* PROBLEM TO SOLVE
Copy out the material in full. Leave every line as it is.
▼▼▼
{"formula": "tetragonal AsCa2In2Sb", "sg": "P4mm", "xc": "DFT (PBE)", "mass density [g/cc]": 4.708, "average nearest-neighbor distance [Å]": 2.870, "a-axis length [Å]": 5.069, "c lattice constant [Å]": 6.952, "average In-site bond length (first coordination sphere) [Å]": 3.246}
{"formula": "BiSb3Te6", "case": "sheet", "xc": "DFT (PBE)", "EA [eV]": 3.93}
{"formula": "hexagonal CoRu5", "sg": "P-6m2", "xc": "DFT (PBEsol)", "remark": "doubtful", "net magnetic moment μ [μB per atom]": 0.17}
{"formula": "trigonal Hf2MoN4Zr", "sg": "P3m1", "case": "+3.6% shear strain between [1-100] and [0001]", "xc": "DFT (PBEsol)", "D(E) averaged from about 0.2 eV below to about 0.2 eV above EF [states/eV per atom]": 0.392, "energy difference ΔE with respect to the unstrained lattice [meV per atom]": 6.922, "shear stress τ [GPa]": 5.446}
{"formula": "cubic AlN4Sc3", "sg": "P-43m", "case": "-1.5% uniaxial strain along [110]", "xc": "DFT (r2SCAN)", "volume per atom [A^3/atom]": 13.4}
{"formula": "monoclinic Mn3Pb2V3", "sg": "Pm", "xc": "DFT (PBE)", "remark": "doubtful", "calculated bandgap [eV]": 0.00}
{"formula": "hexagonal Co2H2Th", "sg": "P6/mmm", "xc": "r2SCAN+rVV10", "D(E) averaged from about 0.2 eV below to about 0.2 eV above EF [states/eV per atom]": 0.669}
{"formula": "Li3Sb", "sg": "Fm-3m", "xc": "DFT (PBEsol)", "mass density [g/cc]": 3.461, "average nearest-neighbor distance [Å]": 2.811, "a-axis length [Å]": 6.492, "mean Li-site bond distance (CN = 8) [Å]": 2.811, "experiment": "density = 3.29 g/cm³ (β), a = 6.56 Å (β, cubic)"}
{"formula": "tetragonal Hg2SSe", "sg": "P-4m2", "xc": "DFT (PBEsol)", "E_form [eV per atom]": -0.18}
{"formula": "tetragonal Ge3PbSi2", "sg": "I-4m2", "case": "Imm2 order", "xc": "DFT (PBE)", "volume per atom [A^3/atom]": 25.3}
{"formula": "orthorhombic Cs2O3Pb", "sg": "Cmcm", "xc": "DFT (PBE)", "remark": "doubtful: it includes the strain energy of another functional's geometry", "E_form [eV per atom]": -1.33}
{"formula": "trigonal yttrium monoiodide", "sg": "P-3m1", "xc": "r2SCAN+D3(BJ)", "a-axis length [Å]": 3.932, "c lattice constant [Å]": 10.62, "mass density [g/cc]": 5.041, "average nearest-neighbor distance [Å]": 3.108}
{"formula": "hexagonal C2SiW", "sg": "P63mc", "xc": "DFT (PBEsol)", "remark": "without LO-TO splitting", "highest-frequency Γ mode without LO–TO splitting [cm-1]": 781}
{"formula": "SrZrNi4P4", "sg": "C2/m", "case": "-0.5% biaxial strain in the (100) plane", "xc": "optB88-vdW", "D(E) averaged from about 0.2 eV below to about 0.2 eV above EF [states/eV per atom]": 0.321}
{"formula": "rhombohedral Al3As7Ga4", "sg": "R3m", "xc": "DFT (PBEsol)", "electron band mass [m_0]": 0.05}
{"formula": "MoWO6", "sg": "P4mm", "xc": "DFT (PBE)", "remark": "doubtful: the gap is so narrow that the bands may be inverted", "electron band mass [m_0]": 0.23}
{"formula": "monoclinic CoO4Pt2Zn", "sg": "P2/m", "xc": "DFT (PBEsol)", "shortest Co–neighbor distance in the first coordination shell [Å]": 1.864, "d_max from Co to its first coordination shell [Å]": 1.897}
{"formula": "ScVSe2Te2", "sg": "P-6m2", "xc": "PBE+D3(BJ)", "net magnetic moment μ [μB per atom]": 0.20}
{"formula": "rhombohedral CIn2O", "sg": "R3m", "xc": "DFT (PBE)", "D(E) averaged from about 0.2 eV below to about 0.2 eV above EF [states/eV per atom]": 0.209}
{"formula": "hexagonal InN2Sc", "sg": "P-6m2", "xc": "r2SCANh", "calculated lowest direct band-gap energy E_dir [eV]": 1.712}
{"formula": "monoclinic hafnium titanate", "sg": "Pc", "xc": "DFT (PBE)", "total (electronic + ionic) dielectric constant": 26.6, "experiment": "HfTiO4 (phase not stated): static permittivity = 34.6 (ceramic, furnace-cooled (low) form)"}
{"formula": "wurtzite GaN", "sg": "P63mc", "case": "+1.2% biaxial strain in the (11-20) plane", "xc": "DFT (PBE)", "(11-20) out-of-plane strain [%]": -0.659}
{"formula": "trigonal NbS2Se2W", "sg": "P3m1", "xc": "PET-OMat-S (machine-learned potential)", "remark": "doubtful: it includes the strain energy of another functional's geometry", "E_form [eV per atom]": -0.78}
{"formula": "orthorhombic CdMg2", "sg": "Cmcm", "case": "+1.6% uniaxial strain along [010]", "xc": "DFT (PBE)", "D(E) averaged from about 0.2 eV below to about 0.2 eV above EF [states/eV per atom]": 0.331, "energy difference ΔE with respect to the unstrained lattice [meV per atom]": 1.110, "σ (uniaxial, tension positive) [GPa]": 1.010}
{"formula": "hexagonal vanadium nitride", "sg": "P-6m2", "case": "on the lattice of TaN", "xc": "DFT (PBE)", "average nearest-neighbor distance [Å]": 2.238, "mean V-site bond distance (CN = 6) [Å]": 2.238}
{"formula": "rhombohedral AlGa", "sg": "R-3m", "xc": "DFT (PBEsol)", "D(E) averaged from about 0.2 eV below to about 0.2 eV above EF [states/eV per atom]": 0.398, "Fermi velocity averaged over the Fermi surface [10⁵ m/s]": 14.18}
{"formula": "wurtzite aluminum nitride", "case": "+0.5% uniaxial strain along [1-100]", "xc": "DFT (PBEsol)", "energy difference ΔE with respect to the unstrained lattice [meV per atom]": 0.241, "σ (uniaxial, tension positive) [GPa]": 1.583}
{"formula": "L12 Pt3Sn", "xc": "PBEsol+SOC", "D(E) averaged from about 0.2 eV below to about 0.2 eV above EF [states/eV per atom]": 0.289, "Fermi velocity averaged over the Fermi surface [10⁵ m/s]": 2.575}
{"formula": "SnAu", "sg": "P63/mmc", "xc": "WC", "E_form [eV per atom]": -0.06, "experiment": "formation enthalpy = -30.5 kJ/mol, or -0.158 eV per atom (at 273 K, by metal solution calorimetry)"}
{"formula": "BaBrI", "case": "sheet", "xc": "PBE+D3(BJ)", "remark": "doubtful", "ionisation energy [eV]": 7.13}
{"formula": "Heusler Co2MoSi", "sg": "Fm-3m", "xc": "vdW-DF-cx", "calculated bandgap [eV]": 0.00}
{"formula": "rhombohedral Mg2O6SiTi", "sg": "R3", "case": "+3% uniaxial strain along [0001], other dimensions held", "xc": "DFT (PBE)", "lowest zone-center optical phonon frequency (negative if imaginary) [cm-1]": 206.3}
▲▲▲
* EXERCISE OUTPUT
{"formula": "tetragonal AsCa2In2Sb", "sg": "P4mm", "xc": "DFT (PBE)", "mass density [g/cc]": 4.708, "average nearest-neighbor distance [Å]": 2.870, "a-axis length [Å]": 5.069, "c lattice constant [Å]": 6.952, "average In-site bond length (first coordination sphere) [Å]": 3.246}
{"formula": "BiSb3Te6", "case": "sheet", "xc": "DFT (PBE)", "EA [eV]": 3.93}
{"formula": "hexagonal CoRu5", "sg": "P-6m2", "xc": "DFT (PBEsol)", "remark": "doubtful", "net magnetic moment μ [μB per atom]": 0.17}
{"formula": "trigonal Hf2MoN4Zr", "sg": "P3m1", "case": "+3.6% shear strain between [1-100] and [0001]", "xc": "DFT (PBEsol)", "D(E) averaged from about 0.2 eV below to about 0.2 eV above EF [states/eV per atom]": 0.392, "energy difference ΔE with respect to the unstrained lattice [meV per atom]": 6.922, "shear stress τ [GPa]": 5.446}
{"formula": "cubic AlN4Sc3", "sg": "P-43m", "case": "-1.5% uniaxial strain along [110]", "xc": "DFT (r2SCAN)", "volume per atom [A^3/atom]": 13.4}
{"formula": "monoclinic Mn3Pb2V3", "sg": "Pm", "xc": "DFT (PBE)", "remark": "doubtful", "calculated bandgap [eV]": 0.00}
{"formula": "hexagonal Co2H2Th", "sg": "P6/mmm", "xc": "r2SCAN+rVV10", "D(E) averaged from about 0.2 eV below to about 0.2 eV above EF [states/eV per atom]": 0.669}
{"formula": "Li3Sb", "sg": "Fm-3m", "xc": "DFT (PBEsol)", "mass density [g/cc]": 3.461, "average nearest-neighbor distance [Å]": 2.811, "a-axis length [Å]": 6.492, "mean Li-site bond distance (CN = 8) [Å]": 2.811, "experiment": "density = 3.29 g/cm³ (β), a = 6.56 Å (β, cubic)"}
{"formula": "tetragonal Hg2SSe", "sg": "P-4m2", "xc": "DFT (PBEsol)", "E_form [eV per atom]": -0.18}
{"formula": "tetragonal Ge3PbSi2", "sg": "I-4m2", "case": "Imm2 order", "xc": "DFT (PBE)", "volume per atom [A^3/atom]": 25.3}
{"formula": "orthorhombic Cs2O3Pb", "sg": "Cmcm", "xc": "DFT (PBE)", "remark": "doubtful: it includes the strain energy of another functional's geometry", "E_form [eV per atom]": -1.33}
{"formula": "trigonal yttrium monoiodide", "sg": "P-3m1", "xc": "r2SCAN+D3(BJ)", "a-axis length [Å]": 3.932, "c lattice constant [Å]": 10.62, "mass density [g/cc]": 5.041, "average nearest-neighbor distance [Å]": 3.108}
{"formula": "hexagonal C2SiW", "sg": "P63mc", "xc": "DFT (PBEsol)", "remark": "without LO-TO splitting", "highest-frequency Γ mode without LO–TO splitting [cm-1]": 781}
{"formula": "SrZrNi4P4", "sg": "C2/m", "case": "-0.5% biaxial strain in the (100) plane", "xc": "optB88-vdW", "D(E) averaged from about 0.2 eV below to about 0.2 eV above EF [states/eV per atom]": 0.321}
{"formula": "rhombohedral Al3As7Ga4", "sg": "R3m", "xc": "DFT (PBEsol)", "electron band mass [m_0]": 0.05}
{"formula": "MoWO6", "sg": "P4mm", "xc": "DFT (PBE)", "remark": "doubtful: the gap is so narrow that the bands may be inverted", "electron band mass [m_0]": 0.23}
{"formula": "monoclinic CoO4Pt2Zn", "sg": "P2/m", "xc": "DFT (PBEsol)", "shortest Co–neighbor distance in the first coordination shell [Å]": 1.864, "d_max from Co to its first coordination shell [Å]": 1.897}
{"formula": "ScVSe2Te2", "sg": "P-6m2", "xc": "PBE+D3(BJ)", "net magnetic moment μ [μB per atom]": 0.20}
{"formula": "rhombohedral CIn2O", "sg": "R3m", "xc": "DFT (PBE)", "D(E) averaged from about 0.2 eV below to about 0.2 eV above EF [states/eV per atom]": 0.209}
{"formula": "hexagonal InN2Sc", "sg": "P-6m2", "xc": "r2SCANh", "calculated lowest direct band-gap energy E_dir [eV]": 1.712}
{"formula": "monoclinic hafnium titanate", "sg": "Pc", "xc": "DFT (PBE)", "total (electronic + ionic) dielectric constant": 26.6, "experiment": "HfTiO4 (phase not stated): static permittivity = 34.6 (ceramic, furnace-cooled (low) form)"}
{"formula": "wurtzite GaN", "sg": "P63mc", "case": "+1.2% biaxial strain in the (11-20) plane", "xc": "DFT (PBE)", "(11-20) out-of-plane strain [%]": -0.659}
{"formula": "trigonal NbS2Se2W", "sg": "P3m1", "xc": "PET-OMat-S (machine-learned potential)", "remark": "doubtful: it includes the strain energy of another functional's geometry", "E_form [eV per atom]": -0.78}
{"formula": "orthorhombic CdMg2", "sg": "Cmcm", "case": "+1.6% uniaxial strain along [010]", "xc": "DFT (PBE)", "D(E) averaged from about 0.2 eV below to about 0.2 eV above EF [states/eV per atom]": 0.331, "energy difference ΔE with respect to the unstrained lattice [meV per atom]": 1.110, "σ (uniaxial, tension positive) [GPa]": 1.010}
{"formula": "hexagonal vanadium nitride", "sg": "P-6m2", "case": "on the lattice of TaN", "xc": "DFT (PBE)", "average nearest-neighbor distance [Å]": 2.238, "mean V-site bond distance (CN = 6) [Å]": 2.238}
{"formula": "rhombohedral AlGa", "sg": "R-3m", "xc": "DFT (PBEsol)", "D(E) averaged from about 0.2 eV below to about 0.2 eV above EF [states/eV per atom]": 0.398, "Fermi velocity averaged over the Fermi surface [10⁵ m/s]": 14.18}
{"formula": "wurtzite aluminum nitride", "case": "+0.5% uniaxial strain along [1-100]", "xc": "DFT (PBEsol)", "energy difference ΔE with respect to the unstrained lattice [meV per atom]": 0.241, "σ (uniaxial, tension positive) [GPa]": 1.583}
{"formula": "L12 Pt3Sn", "xc": "PBEsol+SOC", "D(E) averaged from about 0.2 eV below to about 0.2 eV above EF [states/eV per atom]": 0.289, "Fermi velocity averaged over the Fermi surface [10⁵ m/s]": 2.575}
{"formula": "SnAu", "sg": "P63/mmc", "xc": "WC", "E_form [eV per atom]": -0.06, "experiment": "formation enthalpy = -30.5 kJ/mol, or -0.158 eV per atom (at 273 K, by metal solution calorimetry)"}
{"formula": "BaBrI", "case": "sheet", "xc": "PBE+D3(BJ)", "remark": "doubtful", "ionisation energy [eV]": 7.13}
{"formula": "Heusler Co2MoSi", "sg": "Fm-3m", "xc": "vdW-DF-cx", "calculated bandgap [eV]": 0.00}
{"formula": "rhombohedral Mg2O6SiTi", "sg": "R3", "case": "+3% uniaxial strain along [0001], other dimensions held", "xc": "DFT (PBE)", "lowest zone-center optical phonon frequency (negative if imaginary) [cm-1]": 206.3}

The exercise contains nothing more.